Home > Some U.S. States Are Slow to Drop Segregation Laws

Some U.S. States Are Slow to Drop Segregation Laws

by Open-Publishing - Sunday 20 June 2004

WASHINGTON (Reuters) - Louisiana, which like many Southern states still has racial-separation laws on its books, moved this week to repeal measures enshrining segregated schools 50 years after the U.S. Supreme Court (news - web sites) outlawed them.

The state legislature gave final passage to a repeal bill on Monday and sent it to Gov. Kathleen Blanco, who is expected to sign it.

"I thought it was important that we tried to get past that and for our state to move forward," said Rep. Cheryl Gray, a New Orleans Democrat and sponsor of the bill.

The first-term legislator said she had had no idea these laws were still in place and took up the issue after learning of it from a law professor.

In all, Louisiana found more than 20 "Jim Crow" laws still on its books, mostly relating to schools, Gray said. Jim Crow was a term used for legally enforced discrimination against blacks.

Louisiana, however, is not alone. Many southern U.S. states still have segregation laws in place, despite the Supreme Court’s landmark 1954 Brown v. Board of Education ruling that "separate but equal" schools for black and white students were unconstitutional.

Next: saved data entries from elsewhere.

Relaxed structures: P4/mbm Hf3Si2(110) on R-3m RbPrSe2(10-14)

5 cells of Hf3Si2(110) on 4 of RbPrSe2(10-14), with [1-10] along [20-2-1]; the film is strained by −3.9% and −4.9% in the plane and +3.1% along its normal. The learned potential PET-MAD placed the film on the substrate, for up to three pairs of terminations. DFT then relaxed up to 6 Å on each side of the interface, with the rest of the substrate held and the rest of the film rigid, and the same atoms of each slab alone.

The interface (90 Hf, 24 Pr, 24 Rb, 48 Se and 60 Si atoms), relaxed in r2SCAN+rVV10:
246
Lattice="0 9.3979 0 -17.5112 0 0 0 0 48" pbc="T T F"
Se -17.508 1.775 7.284
Se -13.13 1.775 7.284
Se -8.753 1.775 7.284
Se -4.375 1.775 7.284
Rb -15.316 8.479 7.348
Rb -10.939 8.479 7.348
Rb -6.561 8.479 7.348
Rb -2.183 8.479 7.348
Pr -15.323 3.685 7.666
Pr -10.945 3.685 7.666
Pr -6.567 3.685 7.666
Pr -2.19 3.685 7.666
Se -13.133 5.785 7.675
Se -8.755 5.785 7.675
Se -4.378 5.785 7.675
Se 0 5.785 7.675
Se -15.322 3.831 10.577
Se -10.945 3.831 10.577
Se -6.567 3.831 10.577
Se -2.189 3.831 10.577
Rb -13.132 1.173 10.678
Rb -8.754 1.173 10.678
Rb -4.377 1.173 10.678
Rb 0.001 1.173 10.678
Pr -13.135 5.929 10.669
Pr -8.757 5.929 10.669
Pr -4.379 5.929 10.669
Pr -0.002 5.929 10.669
Se -15.326 7.962 10.864
Se -10.949 7.962 10.864
Se -6.571 7.962 10.864
Se -2.193 7.962 10.864
Se -13.133 5.931 13.723
Se -8.756 5.931 13.723
Se -4.378 5.931 13.723
Se 0 5.931 13.723
Rb -15.322 3.28 13.915
Rb -10.944 3.28 13.915
Rb -6.567 3.28 13.915
Rb -2.189 3.28 13.915
Pr -15.322 7.979 13.915
Pr -10.944 7.979 13.915
Pr -6.567 7.979 13.915
Pr -2.189 7.979 13.915
Se -13.133 0.629 14.108
Se -8.756 0.629 14.108
Se -4.378 0.629 14.108
Se 0 0.629 14.108
Se -15.322 7.97 16.919
Se -10.944 7.97 16.919
Se -6.567 7.97 16.919
Se -2.189 7.97 16.919
Pr -13.133 0.62 17.112
Pr -8.756 0.62 17.112
Pr -4.378 0.62 17.112
Pr 0 0.62 17.112
Rb -13.133 5.319 17.112
Rb -8.756 5.319 17.112
Rb -4.378 5.319 17.112
Rb 0 5.319 17.112
Se -15.322 2.668 17.304
Se -10.944 2.668 17.304
Se -6.567 2.668 17.304
Se -2.189 2.668 17.304
Se -13.134 0.646 20.137
Se -8.74 0.663 20.145
Se -4.378 0.681 20.149
Se -0.017 0.663 20.145
Pr -15.339 2.665 20.298
Pr -10.93 2.664 20.297
Pr -6.557 2.695 20.32
Pr -2.199 2.695 20.32
Rb -6.558 7.463 20.341
Rb -2.198 7.461 20.332
Se -17.495 4.779 20.429
Se -13.134 4.786 20.366
Se -8.772 4.779 20.428
Rb -15.336 7.471 20.425
Rb -10.932 7.471 20.426
Se -4.379 4.78 20.467
Se -15.336 2.753 23.241
Se -10.934 2.752 23.24
Pr -13.134 4.753 23.242
Se -6.545 2.837 23.323
Se -2.212 2.839 23.324
Pr -8.726 4.872 23.346
Pr -0.032 4.876 23.349
Pr -4.378 4.947 23.398
Se -6.662 6.876 23.69
Se -2.102 6.879 23.673
Rb -13.134 0.171 23.896
Rb -8.741 0.161 23.987
Rb -0.018 0.161 23.987
Se -15.202 6.768 24.037
Se -11.063 6.767 24.037
Rb -4.378 0.13 24.062
Si -16.695 4.163 26.176
Si -13.127 4.181 26.154
Si -9.561 4.163 26.175
Si -6.121 4.19 26.158
Si -2.617 4.191 26.159
Hf -14.933 6.037 26.687
Hf -11.323 6.038 26.687
Hf -7.826 5.935 27.2
Hf -0.913 5.934 27.212
Si -13.127 0.715 27.349
Hf -14.88 2.631 27.333
Hf -11.374 2.631 27.335
Hf -4.37 5.908 27.255
Si -16.633 0.717 27.361
Si -9.62 0.717 27.362
Si -6.114 0.709 27.352
Si -2.627 0.709 27.352
Hf -7.856 2.618 27.413
Hf -4.37 2.62 27.383
Hf -0.886 2.618 27.416
Si -16.669 7.833 27.402
Si -13.128 7.807 27.381
Si -9.583 7.832 27.401
Si -6.093 7.835 27.394
Si -2.647 7.835 27.394
Si -16.614 4.355 28.547
Si -13.127 4.381 28.506
Si -9.637 4.356 28.546
Si -6.108 4.313 28.594
Si -2.633 4.312 28.596
Hf -14.876 8.981 29.104
Hf -11.376 8.98 29.103
Hf -7.864 8.985 29.121
Hf -4.37 8.988 29.133
Hf -0.877 8.985 29.122
Hf -16.612 1.963 29.895
Hf -13.126 1.97 29.876
Hf -9.64 1.964 29.894
Hf -6.114 1.952 29.909
Hf -2.628 1.952 29.91
Hf -6.115 6.646 29.917
Hf -2.626 6.646 29.917
Hf -16.623 6.651 29.905
Hf -13.126 6.656 29.896
Hf -9.63 6.652 29.904
Hf -14.866 4.304 30.626
Hf -11.387 4.304 30.625
Hf -7.883 4.306 30.621
Hf -0.858 4.306 30.621
Hf -4.371 4.304 30.653
Si -16.627 9.009 31.175
Si -13.126 9.013 31.173
Si -9.626 9.009 31.175
Si -6.125 9.004 31.185
Si -2.616 9.004 31.185
Hf -14.877 1.223 32.428
Hf -11.375 1.223 32.428
Hf -7.873 1.223 32.428
Hf -4.371 1.223 32.428
Hf -0.868 1.223 32.428
Si -16.628 3.141 32.429
Si -13.126 3.141 32.429
Si -9.624 3.141 32.429
Si -6.122 3.141 32.429
Si -2.619 3.141 32.429
Si -16.629 5.472 32.428
Si -13.126 5.472 32.428
Si -9.624 5.472 32.428
Si -6.122 5.472 32.428
Si -2.62 5.472 32.428
Hf -14.877 7.389 32.428
Hf -11.375 7.389 32.428
Hf -7.873 7.389 32.428
Hf -4.371 7.389 32.428
Hf -0.868 7.389 32.428
Si -16.628 9.005 33.69
Si -13.126 9.005 33.69
Si -9.624 9.005 33.69
Si -6.122 9.005 33.69
Si -2.619 9.005 33.69
Hf -14.877 4.306 34.194
Hf -11.375 4.306 34.194
Hf -7.873 4.306 34.194
Hf -4.37 4.306 34.194
Hf -0.868 4.306 34.194
Hf -16.629 1.956 34.976
Hf -13.127 1.956 34.976
Hf -9.624 1.956 34.976
Hf -6.122 1.956 34.976
Hf -2.62 1.956 34.976
Hf -16.628 6.655 34.976
Hf -13.126 6.655 34.976
Hf -9.624 6.655 34.976
Hf -6.122 6.655 34.976
Hf -2.62 6.655 34.976
Hf -14.877 9.006 35.736
Hf -11.374 9.006 35.736
Hf -7.872 9.006 35.736
Hf -4.37 9.006 35.736
Hf -0.868 9.006 35.736
Si -16.627 4.306 36.257
Si -13.125 4.306 36.257
Si -9.623 4.306 36.257
Si -6.121 4.306 36.257
Si -2.618 4.306 36.257
Si -16.628 0.778 37.486
Si -13.125 0.778 37.486
Si -9.623 0.778 37.486
Si -6.121 0.778 37.486
Si -2.619 0.778 37.486
Hf -14.877 2.681 37.511
Hf -11.375 2.681 37.511
Hf -7.872 2.681 37.511
Hf -4.37 2.681 37.511
Hf -0.868 2.681 37.511
Hf -14.877 5.932 37.511
Hf -11.375 5.932 37.511
Hf -7.873 5.932 37.511
Hf -4.371 5.932 37.511
Hf -0.868 5.932 37.511
Si -16.628 7.836 37.484
Si -13.125 7.836 37.484
Si -9.623 7.836 37.484
Si -6.121 7.836 37.484
Si -2.619 7.836 37.484
Si -16.629 4.306 38.752
Si -13.127 4.306 38.752
Si -9.625 4.306 38.752
Si -6.123 4.306 38.752
Si -2.62 4.306 38.752
Hf -14.878 9.005 39.163
Hf -11.376 9.005 39.163
Hf -7.874 9.005 39.163
Hf -4.371 9.005 39.163
Hf -0.869 9.005 39.163
Hf -16.628 1.91 40.073
Hf -13.126 1.91 40.073
Hf -9.624 1.91 40.073
Hf -6.122 1.91 40.073
Hf -2.619 1.91 40.073
Hf -16.63 6.706 40.071
Hf -13.128 6.706 40.071
Hf -9.626 6.706 40.071
Hf -6.123 6.706 40.071
Hf -2.621 6.706 40.071
Hf -14.879 4.311 40.712
Hf -11.377 4.311 40.712
Hf -7.874 4.311 40.712
Hf -4.372 4.311 40.712
Hf -0.87 4.311 40.712

The strained slab of P4/mbm Hf3Si2(110) alone (90 Hf and 60 Si atoms), relaxed in r2SCAN+rVV10:
150
Lattice="0 9.3979 0 -17.5112 0 0 0 0 28" pbc="T T F"
Si -16.628 4.341 6.721
Si -13.126 4.341 6.721
Si -9.624 4.341 6.721
Si -6.121 4.341 6.721
Si -2.619 4.341 6.721
Si -16.628 0.779 7.919
Si -13.126 0.779 7.919
Si -9.623 0.779 7.919
Si -6.121 0.779 7.919
Si -2.619 0.779 7.919
Hf -14.877 2.686 7.851
Hf -11.375 2.686 7.851
Hf -7.872 2.686 7.851
Hf -4.37 2.686 7.851
Hf -0.868 2.686 7.85
Hf -14.877 5.996 7.851
Hf -11.375 5.996 7.851
Hf -7.872 5.996 7.851
Hf -4.37 5.996 7.851
Hf -0.868 5.996 7.851
Si -16.628 7.903 7.918
Si -13.126 7.903 7.918
Si -9.623 7.903 7.918
Si -6.122 7.903 7.918
Si -2.619 7.903 7.918
Si -16.628 4.341 9.129
Si -13.126 4.341 9.13
Si -9.624 4.341 9.129
Si -6.121 4.341 9.129
Si -2.619 4.341 9.129
Hf -14.877 9.039 9.674
Hf -11.375 9.04 9.674
Hf -7.872 9.04 9.674
Hf -4.37 9.039 9.673
Hf -0.868 9.04 9.674
Hf -16.628 1.993 10.457
Hf -13.126 1.993 10.457
Hf -9.624 1.993 10.457
Hf -6.121 1.993 10.457
Hf -2.62 1.993 10.457
Hf -16.628 6.689 10.457
Hf -13.126 6.689 10.457
Hf -9.624 6.689 10.457
Hf -6.122 6.689 10.457
Hf -2.619 6.689 10.457
Hf -14.877 4.341 11.188
Hf -11.375 4.34 11.189
Hf -7.872 4.34 11.188
Hf -4.37 4.341 11.188
Hf -0.868 4.34 11.188
Si -16.628 9.039 11.733
Si -13.126 9.039 11.733
Si -9.624 9.039 11.733
Si -6.121 9.039 11.733
Si -2.619 9.039 11.733
Hf -14.877 1.258 12.985
Hf -11.374 1.258 12.985
Hf -7.872 1.258 12.985
Hf -4.37 1.258 12.985
Hf -0.868 1.258 12.985
Si -16.628 3.176 12.986
Si -13.126 3.176 12.986
Si -9.623 3.176 12.986
Si -6.121 3.176 12.986
Si -2.619 3.176 12.986
Si -16.628 5.507 12.986
Si -13.126 5.507 12.986
Si -9.623 5.507 12.986
Si -6.121 5.507 12.986
Si -2.619 5.507 12.986
Hf -14.877 7.424 12.986
Hf -11.374 7.424 12.986
Hf -7.872 7.424 12.986
Hf -4.37 7.424 12.986
Hf -0.868 7.424 12.986
Si -16.628 9.039 14.248
Si -13.126 9.039 14.248
Si -9.623 9.039 14.248
Si -6.121 9.039 14.248
Si -2.619 9.039 14.248
Hf -14.877 4.341 14.752
Hf -11.374 4.341 14.752
Hf -7.872 4.341 14.752
Hf -4.37 4.341 14.752
Hf -0.868 4.341 14.752
Hf -16.628 1.991 15.534
Hf -13.126 1.991 15.534
Hf -9.624 1.991 15.534
Hf -6.121 1.991 15.534
Hf -2.619 1.991 15.534
Hf -16.628 6.69 15.533
Hf -13.126 6.69 15.533
Hf -9.623 6.69 15.533
Hf -6.121 6.69 15.533
Hf -2.619 6.69 15.533
Hf -14.876 9.041 16.294
Hf -11.374 9.041 16.294
Hf -7.872 9.041 16.294
Hf -4.369 9.041 16.294
Hf -0.867 9.041 16.294
Si -16.627 4.341 16.815
Si -13.124 4.341 16.815
Si -9.622 4.341 16.815
Si -6.12 4.341 16.815
Si -2.618 4.341 16.815
Si -16.627 0.812 18.044
Si -13.125 0.812 18.044
Si -9.623 0.812 18.044
Si -6.12 0.812 18.044
Si -2.618 0.812 18.044
Si -16.627 7.871 18.041
Si -13.125 7.871 18.041
Si -9.623 7.871 18.041
Si -6.12 7.871 18.041
Si -2.618 7.871 18.041
Hf -14.876 2.716 18.069
Hf -11.374 2.716 18.069
Hf -7.872 2.716 18.069
Hf -4.37 2.716 18.069
Hf -0.867 2.716 18.069
Hf -14.877 5.967 18.069
Hf -11.375 5.967 18.069
Hf -7.872 5.967 18.069
Hf -4.37 5.967 18.069
Hf -0.868 5.967 18.069
Si -16.629 4.341 19.309
Si -13.127 4.341 19.309
Si -9.624 4.341 19.309
Si -6.122 4.341 19.309
Si -2.62 4.341 19.309
Hf -14.878 9.04 19.721
Hf -11.375 9.04 19.721
Hf -7.873 9.04 19.721
Hf -4.371 9.04 19.721
Hf -0.869 9.04 19.721
Hf -16.628 1.945 20.631
Hf -13.126 1.945 20.631
Hf -9.623 1.945 20.631
Hf -6.121 1.945 20.631
Hf -2.619 1.945 20.631
Hf -16.63 6.741 20.629
Hf -13.127 6.741 20.629
Hf -9.625 6.741 20.629
Hf -6.123 6.741 20.629
Hf -2.62 6.741 20.629
Hf -14.878 4.346 21.27
Hf -11.376 4.346 21.27
Hf -7.874 4.346 21.27
Hf -4.371 4.346 21.27
Hf -0.869 4.346 21.27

The unanimous decision set a precedent for numerous other court rulings and national legislation to dismantle segregation. But some states passed laws to help their schools resist national mandates, and legislatures have since been slow to eliminate those laws from the books.

In Alabama, for example, the state constitution still allows parents to choose whether they want their children to attend segregated schools, "to avoid confusion and disorder."

Such provisions are not enforced now, but their lingering presence means someone could try, said Gabriel Chin, the University of Arizona professor who contacted Gray.

"These are laws and in some instances provisions of the state constitution that represent the official policy of the state. Many of these seem to say that segregation is good," he said.

"But there’s a larger reason" to repeal the old laws, Chin said. "It has to do with the idea that symbols matter."

One Louisiana provision that lawmakers voted to repeal, called "Operation of Separate Schools for White and Colored," guarantees a salary to a teacher who is "away from his normal duties as a consequence of federal action relating to integration of the races in the public schools."

It applies if a school is closed or if a teacher is imprisoned under federal court order, and could give teachers the comfort to defy federal desegregation orders, a report from the Jim Crow Study Group at the University of Arizona said.

Other segregation laws linger in Georgia, Mississippi, South Carolina and Virginia, according to the Jim Crow Study Group.

Lawmakers in Missouri this year passed a bill to remove a reference to the "State Training School For Negro Girls."